Olivier Giroud of France consoles Jose Gimenez of Uruguay
Olivier Giroud of France consoles Jose Gimenez of Uruguay
A game shorn of the drama that has defined much of the tournament was defined by two almost identical moments shortly before halftime.

First, Varane stole ahead of Vecino before beating Cristhian Stuani to the ball to head beyond Muslera, who could not get near the ball as it sped into the goal. Five minutes later, Hugo Lloris, in the French goal, produced a world-class save to keep out Martín Cáceres’s header, which seemed destined to creep into the bottom corner of the net.

Lloris’s performance for France stood in contrast to that of Muslera, who even before his mistake looked vulnerable, failing to deal with crosses into the box that on another occasion French forwards would probably have pounced on.

“Only those that don’t do anything, don’t make mistakes,” Tabárez said in comments typical of his long tenure, in which he has stood by his players even when they have erred. “I told all my players after the match that they can be very proud, keep their heads high. I don’t have anything bad to say against them.”

Tabárez declined to reveal what he said to Muslera, choosing instead to describe him as a vital element in a multiyear process that has allowed Uruguay to return to the top ranks of world soccer.

Tabárez is referred to as el Maestro in Uruguay, not only for his schoolteacher roots, but also for the professorial way in which he has nurtured a generation of players to become the pride of a country of 3.5 million inhabitants sandwiched between the South American superpowers Argentina and Brazil.

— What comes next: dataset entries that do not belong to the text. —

We ran r²SCAN on orthorhombic Ir4U3Ge4 [Immm] and found that its site magnetic moment (max.) is 2.21 μB, its μ_0M_s is 0.00 T, its absolute spin polarisation at the Fermi level is 0.0 % and its energy change from FM to the most stable non-FM ordering is -31 meV per magnetic atom.
We ran r²SCAN on monoclinic CoLa6Si3 [C2/m] and found that its site magnetic moment (max.) is 1.34 μB and its energy change from FM to the most stable non-FM ordering is -8 meV per magnetic atom.
When Mo2S3 [P21/m] is calculated with r²SCAN (remark: the magnetic order is undecided), the site magnetic moment (max.) is 0.09 μB, the μ_0M_s is 0.02 T, the absolute spin polarisation at the Fermi level is 30 % and the energy change from FM to the most stable non-FM ordering is 4 meV per magnetic atom.
When rhombohedral HfCoF6 [R-3m] is calculated with r²SCAN+U, the site magnetic moment (max.) is 2.67 μB, the μ_0M_s is 0.00 T and the energy change from FM to the most stable non-FM ordering is -1.2 meV per magnetic atom.
When orthorhombic CrTbO4 [Cmc21] is calculated with r²SCAN+U (remark: 4f moments left out), the site magnetic moment (max.) is 0.90 μB, the μ_0M_s is 0.17 T and the energy change from FM to the most stable non-FM ordering is 3 meV per magnetic atom. Experimentally, CrTbO4 (I41/a) has an ordered moment of 8.97 μB (for Tb, at 2 K, by neutron diffraction, on a powder).
We ran r²SCAN on tetragonal Bi2Eu [I41/amd] and found that its site magnetic moment (max.) is 6.88 μB, its μ_0M_s is 0.00 T, its absolute spin polarisation at the Fermi level is 0.0 % and its energy change from FM to the most stable non-FM ordering is -13 meV per magnetic atom.
We ran r²SCAN+U+rVV10 on orthorhombic MnK2Cl4 [Cmce] and found that its site magnetic moment (max.) is 4.43 μB and its energy change from FM to the most stable non-FM ordering is -35 meV per magnetic atom.
We ran r²SCAN on MnB2 [Pbam] and found that its site magnetic moment (max.) is 3.85 μB, its μ_0M_s is 0.00 T, its absolute spin polarisation at the Fermi level is 0.0 % and its energy change from FM to the most stable non-FM ordering is -17.6 meV per magnetic atom. Measurements on MnB2 (AlB2 type, P6/mmm) find a saturation moment per atom of 0.0633 μB. Measurements on MnB2 (P6/mmm) find an ordered moment of 2.6 μB (powder, for Mn, neutron diffraction).
When rhombohedral Mo2VTiO6 [R3] is calculated with r²SCAN+U+rVV10, the site magnetic moment (max.) is 2.04 μB and the energy change from FM to the most stable non-FM ordering is -231 meV per magnetic atom.
We ran r²SCAN on Mo2FeSi2 [P4/mbm] and found that its site magnetic moment (max.) is 2.83 μB, its μ_0M_s is 0.00 T, its absolute spin polarisation at the Fermi level is 0.0 % and its energy change from FM to the most stable non-FM ordering is -123 meV per magnetic atom.
When monoclinic KOsO4H2 [P21] is calculated with r²SCAN, the site magnetic moment (max.) is 0.95 μB, the μ_0M_s is 0.00 T and the energy change from FM to the most stable non-FM ordering is -147 meV per magnetic atom.
We ran r²SCAN on perovskite MnVO3 [Pnma] (remark: the magnetic order is undecided) and found that its site magnetic moment (max.) is 4.01 μB, its μ_0M_s is 1.43 T, its absolute spin polarisation at the Fermi level is 100 % and its energy change from FM to the most stable non-FM ordering is 1 meV per magnetic atom.
When K2UTcO6 [P4/mmm] is calculated with r²SCAN, the site magnetic moment (max.) is 1.45 μB, the μ_0M_s is 0.01 T, the absolute spin polarisation at the Fermi level is 73 % and the energy change from FM to the most stable non-FM ordering is -234 meV per magnetic atom.
When trigonal NiF3 [P312] is calculated with r²SCAN+U, the site magnetic moment (max.) is 1.71 μB, the μ_0M_s is 0.00 T and the energy change from FM to the most stable non-FM ordering is -4.5 meV per magnetic atom.
We ran r²SCAN on tetragonal ReVTa2 [P4/mmm] and found that its site magnetic moment (max.) is 0.98 μB, its μ_0M_s is 0.00 T, its absolute spin polarisation at the Fermi level is 0.0 % and its energy change from FM to the most stable non-FM ordering is -19 meV per magnetic atom.
We ran r²SCAN+U on MnMoO3F3 [P1] and found that its site magnetic moment (max.) is 3.29 μB, its μ_0M_s is 0.00 T and its energy change from FM to the most stable non-FM ordering is -3.8 meV per magnetic atom.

Speaking before the game, Tabárez, who walked with a crutch as he battles a chronic illness that affects his nerves, explained that for a nation like his, obsessed with soccer but suffering from shortages of people and infrastructure, it was important to imbue the squad with characteristics particular to the country’s place in the world, its reality.

Without access to the number of high-quality players its South American neighbors can typically call on, Uruguay has built its success on a blend of street smarts, toughness and determination, a combination known locally as the “claw of the Charrúa,” a reference to the indigenous population that inhabited the country at the time it was colonized by Europeans.

Against France, Uruguay, missing Edinson Cavani, a half of its feared strike force, the other member of which is Luis Suárez, belatedly showed its fighting spirit, and only then to participate in an ugly multiplayer melee after Mbappé and a substitute, Cristian Rodríguez, clashed.

Tabárez will return to Uruguay as a record breaker. No other coach has overseen more World Cup games. Whether that run is now over, and the fruits of more than a decade of hard work — Tabárez oversees all elements of Uruguay’s soccer program — will be left to someone else remains unknown. Tabárez said it was not the time to talk about his future.

For France, on the other hand, the focus remains on the present. The team, among the youngest at the tournament, looks fresh and full of possibilities.

“We have some margin to get even better,” Deschamps said.